Hi,
I’m trying to optimize a CUDA kernel and while examining the PTX output I discovered the following issue. A snippet from my CUDA kernel looks something like this:
[codebox]
texture<float, 2> tex_ref; // bound to a 2D array
float sum = 0;
unsigned tex_x = func1();
unsigned tex_y = func2();
sum += tex2D(tex_ref, tex_x, tex_y);
[/codebox]
This translates roughly into the following PTX code:
[codebox]
shl.b32 %r40, %r39, 4; //
shr.u32 %r41, %r40, 29; //
cvt.rn.f32.u32 %f1, %r41; // convert X coordinate to float
shl.b32 %r42, %r39, 16; //
shr.u32 %r43, %r42, 29; //
cvt.rn.f32.u32 %f2, %r43; // convert Y coordinate to float
mov.f32 %f3, 0f00000000; // Z=0
mov.f32 %f4, 0f00000000; // W=0
tex.2d.v4.f32.f32 {%f5,%f6,%f7,%f8},[_tex_ref,{%f1,%f2,%f3,%f4}]; // texture lookup with float coords
[/codebox]
Since I’m not using any texture filtering or similar, it seems like converting the texture coordinates to float is pointless?
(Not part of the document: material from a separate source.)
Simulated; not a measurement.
{"formula": "Ag3GaAl", "space_group": "Cmcm", "property": "optical response and colour of a metal", "method": {"name": "r²SCAN", "program": "dft", "known_error": "In our tests on 21 metals, its reflectance near 633 nm missed the measured one by 4 percentage points in the median, but by 19 to 28 in copper, TiN and AuAl₂, and in an earlier test by 38 in VN."}, "notes": ["The spectrum is that of independent particles, without local fields or spin–orbit coupling. The free electrons' damping isn't calculated, but taken as 0.1 eV. The transitions between bands are smeared by 0.1 eV, and their lifetimes, which would smooth peaks and dips, are left out.", "A reflectance is a flat surface's at normal incidence, and the colour is that of its mirror reflection in daylight. They and ε are means over polarisations. The film is free-standing and has that mean ε, and the sunlight is AM1.5G. The sphere is far smaller than the wavelength, and a value for a range is a mean over photon energy.", "r²SCAN puts the filled d bands of Ag too high, so any transitions from them begin too low, in a true metal by some tenths of an eV.", "The lowest plasmon is taken as the first energy at which ε₁ rises through zero with an ε₂ under 2, or under 5 if that zero is sharp. The strongest peak of energy loss can lie far higher. Over 8 eV ε₁ often grazes zero, so the plasmon can be many eV wide, and another zero could have counted. Its energy hasn't been tested against measurement."], "values": {"unscreened_plasma_energy_of_free_electrons_eV": 6.34, "least_unscreened_plasma_energy_over_polarisations_eV": 5.37, "polarisation_of_plasmon_and_onset": "along a", "lowest_plasmon_eV": 11.47, "interband_onset_eV": null, "reflectance_percent": {"450 nm": 71, "550 nm": 72, "633 nm": 75, "650 nm": 75}, "permittivity_at_633_nm": {"ε1": -19, "ε2": 20}, "interband_ε2": {"0.5 eV": 88, "0.75 eV": 67, "1 eV": 57, "1.25 eV": 41, "1.5 eV": 35, "2 eV": 19, "3 eV": 9.4, "5 eV": 3.2}, "plasmonic_quality_−ε1/ε2_at_633_nm": 0.97, "colour_CIELAB": {"L*": 88, "a*": 1, "b*": 1, "C*": 2}, "sunlight_absorbed_by_an_opaque_piece_percent": 24, "daylight_through_a_10_nm_film_percent": 20, "width_of_hyperbolic_range_eV": 0.0, "absorption_of_a_small_sphere_in_water_um2_per_um3": {"400 to 700 nm": 12, "700 to 1350 nm": 2.6}, "mean_interband_ε2_from_800_to_2500_nm": 55}, "structure": {"cell": {"a": 4.347, "b": 13.542, "c": 5.721}, "sites": [["Ag", "4c", 0, 0.2072, 0.25], ["Ag", "8f", 0, 0.3914, -0.0005], ["Ga", "4c", 0, 0.0119, 0.25], ["Al", "4c", 0, 0.8166, 0.25]], "relaxed_in": "r²SCAN", "starting_structure": "a calculated one from the Alexandria database"}, "ground_state": {"method": "r²SCAN", "program": "dft", "energy_above_hull_meV_per_atom": 81, "magnetic_order": "none"}, "notes_on_the_results": {"notes": ["The free electrons' plasma energy is 6.34 eV (6.9 along a, 5.4 along b and 6.6 along c). The plasmon is given for light polarised along a, where the crystal conducts best. With the transitions between bands, the lowest plasmon lies at 11.47 eV, where that polarisation's ε₁ rises through zero and ε₂, with the free electrons' part, is 1.5.", "For light polarised along a, the ε₂ of the transitions between bands is already over 1 at 0.3 eV, the lowest energy that is looked at, so no onset is given. A clear window, in which it stays under 1 just above the plasmon, is looked for only where the plasmon lies under 5 eV.", "At 633 nm, by axis, ε is −13 + 16i along a, −18 + 26i along b and −26 + 17i along c. Depending on the polarisation, it reflects 70% along a, 73% along b and 82% along c, a contrast of 12 points.", "The absorption of a small sphere of it in water has no strong, clear peak between 0.5 and 5 eV, but rises to 164 μm² per μm³ by 5 eV. The sphere's plasmon needs ε₁ near −3.5 and a small ε₂."]}, "run_times": {"this_property": ["r²SCAN single point with independent-particle optics (10 atoms, 420 k-points, 210-point k-mesh for the optics, 126 bands, k·p interpolation between the k-points): 2.1 min on 4 vCPUs (AMD EPYC)."]}}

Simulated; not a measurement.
{"formula": "SrMnN3", "space_group": "Cmcm", "property": "optical response and colour of a metal", "method": {"name": "r²SCAN", "program": "dft", "known_error": "In our tests on 21 metals, its reflectance near 633 nm missed the measured one by 4 percentage points in the median, but by 19 to 28 in copper, TiN and AuAl₂, and in an earlier test by 38 in VN."}, "notes": ["The spectrum is that of independent particles, without local fields or spin–orbit coupling. The free electrons' damping isn't calculated, but taken as 0.1 eV. The transitions between bands are smeared by 0.1 eV, and their lifetimes, which would smooth peaks and dips, are left out.", "A reflectance is a flat surface's at normal incidence, and the colour is that of its mirror reflection in daylight. They and ε are means over polarisations. The film is free-standing and has that mean ε, and the sunlight is AM1.5G. The sphere is far smaller than the wavelength, and a value for a range is a mean over photon energy.", "These are the figures of the magnetic order that is given, and can change much with that order. The plasma energy and colour can be far off if the moments are false.", "The lowest plasmon is taken as the first energy at which ε₁ rises through zero with an ε₂ under 2, or under 5 if that zero is sharp. The strongest peak of energy loss can lie far higher. Over 8 eV ε₁ often grazes zero, so the plasmon can be many eV wide, and another zero could have counted. Its energy hasn't been tested against measurement.", "The remaining notes are on the crystal's structure and ground state.", "r²SCAN can give a metal moments that are too large, or that the real one lacks, and can choose the wrong order."], "caution": "The crystal's structure or ground state is in some doubt; see the notes after the results.", "structure": {"cell": {"a": 4.094, "b": 11.976, "c": 5.558}, "sites": [["Sr", "4c", 0, 0.3741, 0.25], ["Mn", "4c", 0, 0.0901, 0.25], ["N", "4a", 0, 0, 0], ["N", "8g", 0.1536, 0.6857, 0.25]], "relaxed_in": "r²SCAN", "starting_structure": "a calculated one from the Alexandria database"}, "values": {"unscreened_plasma_energy_of_free_electrons_eV": 2.17, "least_unscreened_plasma_energy_over_polarisations_eV": 0.75, "polarisation_of_plasmon_and_onset": "along a", "lowest_plasmon_eV": 10.34, "interband_onset_eV": null, "reflectance_percent": {"450 nm": 37, "550 nm": 50, "633 nm": 46, "650 nm": 46}, "permittivity_at_633_nm": {"ε1": 2.7, "ε2": 15}, "interband_ε2": {"0.5 eV": 23, "0.75 eV": 22, "1 eV": 10, "1.25 eV": 14, "1.5 eV": 13, "2 eV": 15, "3 eV": 8.4, "5 eV": 2.8}, "colour_CIELAB": {"L*": 74, "a*": -2, "b*": 11, "C*": 11}, "sunlight_absorbed_by_an_opaque_piece_percent": 55, "daylight_through_a_10_nm_film_percent": 35, "width_of_hyperbolic_range_eV": 0.0, "absorption_of_a_small_sphere_in_water_um2_per_um3": {"400 to 700 nm": 22, "700 to 1350 nm": 6.7}, "mean_interband_ε2_from_800_to_2500_nm": 16}, "ground_state": {"method": "r²SCAN", "program": "dft", "energy_above_hull_meV_per_atom": 65, "magnetic_order": "antiferromagnetic"}, "notes_on_the_results": {"notes": ["The free electrons' plasma energy is 2.17 eV (3.0 along a, 0.7 along b and 2.1 along c). The plasmon is given for light polarised along a, where the crystal conducts best. That polarisation's ε₁ first rises through zero at 0.84 eV, but with an ε₂ of 22 that is too damped to count as a plasmon. The lowest zero that is sharp, or has little loss, is the plasmon at 10.34 eV. By axis, the lowest plasmons are: none under 8 eV (a zero at 0.84 eV is too damped) along a, 6.30 eV (a zero at 0.13 eV is too damped) along b and none under 8 eV (a zero at 0.31 eV is too damped) along c.", "Up to 8 eV, the mean ε₂ of the transitions between bands has local peaks of 16 at 1.9 eV and 4.0 at 5.9 eV. For light polarised along a, the ε₂ of the transitions between bands is already over 1 at 0.3 eV, the lowest energy that is looked at, so no onset is given. A clear window, in which it stays under 1 just above the plasmon, is looked for only where the plasmon lies under 5 eV.", "At 633 nm, by axis, ε is −3.6 + 23i along a, 9.5 + 12i along b and 2.4 + 11i along c. Depending on the polarisation, it reflects 59% along a, 39% along b and 40% along c, a contrast of 20 points.", "Between 0.5 and 5 eV, a small sphere of it in water absorbs with its most prominent peak at 4.96 eV, where its cross-section for each volume is 69 μm² per μm³ and ε is −1.5 + 2.8i for the polarisation that absorbs most. The sphere's plasmon needs ε₁ near −3.5 and a small ε₂.", "From 1.87 eV to 5.28 eV, ε₁ is negative for one polarisation and positive for another, and that is the widest of several such stretches. But to count as hyperbolic it has to be larger in size than ε₂ in both, and no such range is 0.05 eV wide. Within that stretch it comes nearest at 4.96 eV, where ε is −1.5 + 2.8i along a, 1.7 + 3.5i along b and 2.1 + 2.5i along c.", "The remaining notes are on the crystal's structure and ground state.", "Without a U, r²SCAN may turn an insulating nitride with moments into a metal: in our tests HSE06 opened a gap of over 0.3 eV in 12 of 40 such metals."]}, "run_times": {"this_property": ["r²SCAN single point with independent-particle optics (10 atoms, 648 k-points, 63 empty bands, spin-polarised): 14 min on 16 vCPUs (AMD EPYC)."]}}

I tried to manually change the tex.2d call in the ptx code above into a texture lookup with integer coordinates (%r41=x, %r42=y):
tex.2d.v4.f32.s32 {%f5,%f6,%f7,%f8},[_tex_ref,{%r41,%r42,%r0,%r0}];
This seems to compile fine (But I haven’t tried if it actually works). Is there any way to tell nvcc to use integer coordinates automatically and not add unnecessary conversions to floats when doing 2d texture lookups? If I understand the CUDA guide correctly, int->float conversions are fast (4 cycles), but still, if they aren’t needed, I’d like to get rid of them.
Btw, for 1d textures in linear memory, it seems like nvcc is using integer coordinates.
/Lars